Reducing Tail Latencies Through Environment- and Neighbour-aware Thread Management
Andrew Jeffery, Chris Jensen, Richard Mortier
TL;DR
The paper addresses tail latency in multi-tenant microservice deployments caused by CPU overcommitment from quota misdetection and neighbour usage. It analyzes how OS threads exceed available CPUs and how different languages' CPU discovery interacts with quotas. It introduces the friendlypool neighbor-aware threadpool that dynamically scales active workers via a control thread and the ratio of cpu_time_self to cpu_time_all, with a tunable overcommitment factor.

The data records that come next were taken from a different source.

Computed values

4H-SiC (space group P63mc), B on C's site next to B on C's site, 4H polytype, charge -1, spin 1/2, on the quasi-cubic site of C and the quasi-cubic site of C, about Cs symmetry, nucleus: Si with 3 C at 1.89 to 1.91 Å and 1 B at 1.92 Å, 1.92 Å from the atom with the most spin, mean of 2 alike / PBEsol on HSE06 geometries (remark: the isotropic part lacks core polarization) / isotropic ²⁹Si hyperfine parameter A_iso 10.3 MHz / b(²⁹Si) (A∥ = a + 2b) 0.21 MHz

Computed values

KAgS2 [C2/c] / r²SCAN+rVV10 / m_e* 0.64 m₀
Calculated properties

Crystal, Symmetry, System, Method, Remark, Result, observed
monoclinic BeRh4Mg8B23(213), Pm, -, r²SCAN, -, specific surface energy 1.92 J m-2, -
triclinic Ti3Al5O13, P-1, -, BEEF-vdW, the magnetic order is undecided, net spin moment 0.00 μ_B/atom, -
orthorhombic TaBe2N3, Cmc2_1, -, r²SCAN, -, calculated E_gap 2.45 eV, -
Cs3Al3Sb4, P21/c, -, r²SCAN, -, bulk modulus K 19 GPa, -
brownmillerite In2Ba2O5, -, -, HSE, -, calculated E_gap 2.19 eV, "optical gap 2.94 eV (at an unstated temperature, by diffuse reflectance spectroscopy, on a polycrystal)"
trigonal Sn5In2Ni9K2, P-3m1, -, r2SCAN+rVV10, -, enthalpy of formation -0.17 eV atom⁻¹, -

Empirically, friendlypool can reduce maximum worker latency by up to $6.7\times$ at the cost of up to $1.4\times$ throughput and offers a practical path toward reducing tail latency on modern runtimes.
Abstract
Application tail latency is a key metric for many services, with high latencies being linked directly to loss of revenue. Modern deeply-nested micro-service architectures exacerbate tail latencies, increasing the likelihood of users experiencing them. In this work, we show how CPU overcommitment by OS threads leads to high tail latencies when applications are under heavy load. CPU overcommitment can arise from two operational factors: incorrectly determining the number of CPUs available when under a CPU quota, and the ignorance of neighbour applications and their CPU usage. We discuss different languages' solutions to obtaining the CPUs available, evaluating the impact, and discuss opportunities for a more unified language-independent interface to obtain the number of CPUs available. We then evaluate the impact of neighbour usage on tail latency and introduce a new neighbour-aware threadpool, the friendlypool, that dynamically avoids overcommitment. In our evaluation, the friendlypool reduces maximum worker latency by up to $6.7\times$ at the cost of decreasing throughput by up to $1.4\times$.